This year’s list of 10 Best Corporate and Securities Articles, as chosen by the legal journal “Corporate Practice Commentator,” includes a selection from HLS Professor Guhan Subramanian’98, who was honored for his recent article examining the role of go-shop clauses in private equity deals from 2005-2007.

Drawn from 480 articles, the top 10 list reflects the choices of leading legal scholars in the corporate law field. This is the tenth straight year that an article from an HLS professor has been honored.

Over the past eight years, Subramanian has published more “top ten” articles in corporate and securities law than any other academic in the country, with 6 1/6 articles using the survey’s methodology and 8 articles total. He is currently working on a book project that synthesizes his learnings from these articles and provides implications for a practitioner audience. The project will be summarized in the Harvard Business Review later this year, and published in early 2010.

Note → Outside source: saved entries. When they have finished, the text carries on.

Simulation summary

the reaction N2* → 2 N* on Ru(0001) precovered with 11.8 O per nm², 1.02 nm² cell by optB88-vdW//rev-vdW-DF2 (remark: the same calculation in rev-vdW-DF2 missed its lab check on clean surfaces' barriers) → E_TS − E_IS, with the adsorbed reactant as initial state 3.22 eV, reverse barrier referenced to the products adsorbed separately 2.39 eV, energy of the activated complex relative to the reactant in the gas phase 2.94 eV, transition-state energy relative to that on the clean surface, both referenced to the gas phase 2.12 eV
SiH3SiH2SiH2* → SiH3SiH2* + SiH2* on Co/Si-terminated CoSi(100) by rev-vdW-DF2 (remark: this method missed its lab check; an adsorbate has partly split; only an estimate, as no saddle converged) → E_TS − E_IS, with the adsorbed reactant as initial state 0.61 eV
surface decomposition of (CH3)3CN* to CH3C(CH2)(CH3)N* + H* on the Si termination of Mo3Si(110) by rev-vdW-DF2 (remark: this method missed its lab check) → E_TS − E_IS, with the adsorbed reactant as initial state 1.34 eV
CH3NHCH2* → CH3NHCH* + H* on Rh(111) by r2SCAN+rVV10//rev-vdW-DF2 (remark: the same calculation in rev-vdW-DF2 missed its lab check; the slab's lower magnetic state isn't used) → E_TS − E_IS, with the adsorbed reactant as initial state 0.40 eV
the reaction Mo(CH3NCH2)* → Mo* + CH3NCH2* on Mo(321) by r2SCAN+rVV10//rev-vdW-DF2 (remark: the same calculation in rev-vdW-DF2 missed its lab check; an earlier saddle may be higher) → E_TS − E_IS, with the adsorbed reactant as initial state 0.36 eV
the reaction SiH2F* → SiHF* + H* on Ni-terminated δ-Ni2Si(100) (axes b < a < c) by r2SCAN+rVV10//rev-vdW-DF2 (remark: the same calculation in rev-vdW-DF2 missed its lab check; the top lies below the separated reactants or products) → E_TS − E_IS, with the adsorbed reactant as initial state 0.38 eV
Al(N(CH3)2)F2* → AlF2* + N(CH3)2* on the Al-terminated RuAl(100) surface by rev-vdW-DF2 (remark: this method missed its lab check) → E_TS − E_IS, with the adsorbed reactant as initial state 1.34 eV, energy of the activated complex relative to the reactant in the gas phase -1.62 eV
surface decomposition of Al(C2H5)I2* to Al(C2H5)I* + I* on the Al termination of Al3Ti(110) by optB88-vdW//rev-vdW-DF2 (remark: the same calculation in rev-vdW-DF2 missed its lab check) → E_TS − E_IS, with the adsorbed reactant as initial state 0.05 eV, energy of the activated complex relative to the reactant in the gas phase -2.01 eV
CH3C(C)N* → CH3CC* + N* on Al/Ni-terminated NiAl(110) by optB88-vdW//rev-vdW-DF2 (remark: the same calculation in rev-vdW-DF2 missed its lab check) → E_TS − E_IS, with the adsorbed reactant as initial state 1.18 eV
surface decomposition of CH2NH* to CH2N* + H* on the Si termination of Mo5Si3(110) by optB88-vdW//rev-vdW-DF2 (remark: the same calculation in rev-vdW-DF2 missed its lab check) → E_TS − E_IS, with the adsorbed reactant as initial state 1.55 eV, energy of the activated complex relative to the reactant in the gas phase -0.68 eV
Ir–acac bond cleavage on Ir(111) (Ir(acac)(CO)2* → Ir(CO)2* + acac*), acac: acetylacetonate by optB88-vdW//rev-vdW-DF2 (remark: the same calculation in rev-vdW-DF2 missed its lab check; a much lower path may exist; DFT didn't follow the whole path) → E_TS − E_IS, with the adsorbed reactant as initial state 1.21 eV, energy of the activated complex relative to the reactant in the gas phase -1.79 eV
H loss from SiHOCH3* to give SiOCH3* and H* on the Si-terminated (210) facet of HfSi (axis convention b < c < a) by r2SCAN+rVV10//rev-vdW-DF2 (remark: the same calculation in rev-vdW-DF2 missed its lab check) → E_TS − E_IS, with the adsorbed reactant as initial state 0.63 eV
the reaction CH2C* → CH2* + C* on Si-terminated TiSi(210) (axes b < c < a) by RPBE//rev-vdW-DF2 → E_TS − E_IS, with the adsorbed reactant as initial state 1.92 eV
reaction CoCp(CO)2* → Co(cyclo[CCHCHCHCH])(CO)2* + H* on Al/Co-terminated CoAl(110) by optB88-vdW//rev-vdW-DF2 (remark: the same calculation in rev-vdW-DF2 missed its lab check; the program warned about an electronic state; it probably has a faster way to split) → E_TS − E_IS, with the adsorbed reactant as initial state 0.45 eV
the reaction SiCl2SiCl3* → SiCl3* + SiCl2* on Si-terminated PtSi(011) (axes b < a < c) by r2SCAN+rVV10//rev-vdW-DF2 (remark: the same calculation in rev-vdW-DF2 missed its lab check; the saddle is mainly another motion than the bond's breaking; further bonds break past the saddle) → E_TS − E_IS, with the adsorbed reactant as initial state 0.82 eV
elementary step SiCl2N(C(CH3)(NCH(CH3)2))(CH(CH3)2)* → SiClN(C(CH3)(NCH(CH3)2))(CH(CH3)2)* + Cl* over CoSi2(111) with Si termination by r2SCAN+rVV10//rev-vdW-DF2 (remark: the same calculation in rev-vdW-DF2 missed its lab check) → E_TS − E_IS, with the adsorbed reactant as initial state 0.52 eV
Ni(CH2CHCH2)2* → Ni(CH2CHCH2)(CH2CHCH)* + H* on Ni(111) by optB88-vdW//rev-vdW-DF2 (remark: the same calculation in rev-vdW-DF2 missed its lab check; it probably has a faster way to split) → E_TS − E_IS, with the adsorbed reactant as initial state 0.57 eV, energy of the activated complex relative to the reactant in the gas phase -1.38 eV
cyclo[CH(SiH)CHCHCHCH](ads) → C5H5(ads) + SiH(ads) over Si-terminated NiSi2 (111) by optB88-vdW//rev-vdW-DF2 (remark: the same calculation in rev-vdW-DF2 missed its lab check) → E_TS − E_IS, with the adsorbed reactant as initial state 0.45 eV
reaction AlH2(Cp)* → AlH2* + (Cp)* on Al-terminated γ-TiAl(110) by optB88-vdW//rev-vdW-DF2 (remark: the same calculation in rev-vdW-DF2 missed its lab check; a bond is so stretched that an adsorbate may be little more than its pieces) → E_TS − E_IS, with the adsorbed reactant as initial state 0.72 eV
the reaction CH3C(CH2)N* → CH3CN* + CH2* on Ni/Si-terminated NiSi(111) by rev-vdW-DF2 (remark: this method missed its lab check; the surface itself rearranges) → E_TS − E_IS, with the adsorbed reactant as initial state 1.63 eV
reaction Ti(N(CH3)2)(NH3)* → Ti(N(CH3)2)(NH2)* + H* on N/Ti-terminated TiN(100) by RPBE//rev-vdW-DF2 (remark: the barrier may be too low, as DFT didn't follow the whole path) → E_TS − E_IS, with the adsorbed reactant as initial state 0.40 eV
the reaction Ti(CH3)2* → Ti(CH3)* + CH3* on Si-terminated C54-TiSi2(111) by rev-vdW-DF2 (remark: this method missed its lab check; the saddle is mainly another motion than the bond's breaking) → E_TS − E_IS, with the adsorbed reactant as initial state 0.52 eV
reaction HiPr-amd* → iPr-amd* + H* on Al-terminated θ-CuAl2(001), HiPr-amd: N,N'-diisopropylacetamidine, iPr-amd: N,N'-diisopropylacetamidinate by RPBE//rev-vdW-DF2 → E_TS − E_IS, with the adsorbed reactant as initial state 1.23 eV, energy of the activated complex relative to the reactant in the gas phase 1.22 eV
SiHN(C(CH3)(NCH3))(CH3)* → Me-amd* + SiH* on the Cu(111) surface, Me-amd: N,N'-dimethylacetamidinate by RPBE//rev-vdW-DF2 → E_TS − E_IS, with the adsorbed reactant as initial state 0.61 eV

Subramanian’s article on this year’s list, “Go-shops vs. no-shops in private equity deals: Evidence and implications,” was published in the May 2008 issue of the Business Lawyer. In it, he examines the implications of go-shop clauses for deal process and deal pricing, and provides implications for the Delaware courts.

The Joseph Flom Professor of Law and Business at the Harvard Law School and the Douglas Weaver Professor of Business Law at the Harvard Business School, Subramanian is the first person to hold tenured appointments at both HLS and HBS. He is the faculty chair for the JD/MBA program at Harvard University and a member of the executive committee of the Program on Negotiation at HLS.

His research explores topics in negotiations, corporate deal-making, and corporate governance. He is a co-author of “Commentaries and Cases on the Law of Business Organization,” a leading textbook on corporate law, and he has also published articles in the Stanford Law Review, the Yale Law Journal, and the Journal of Legal Studies, among other places.

Prior to joining the Harvard faculty Subramanian spent three years at McKinsey & Company in their New York, Boston, and Washington, D.C. offices.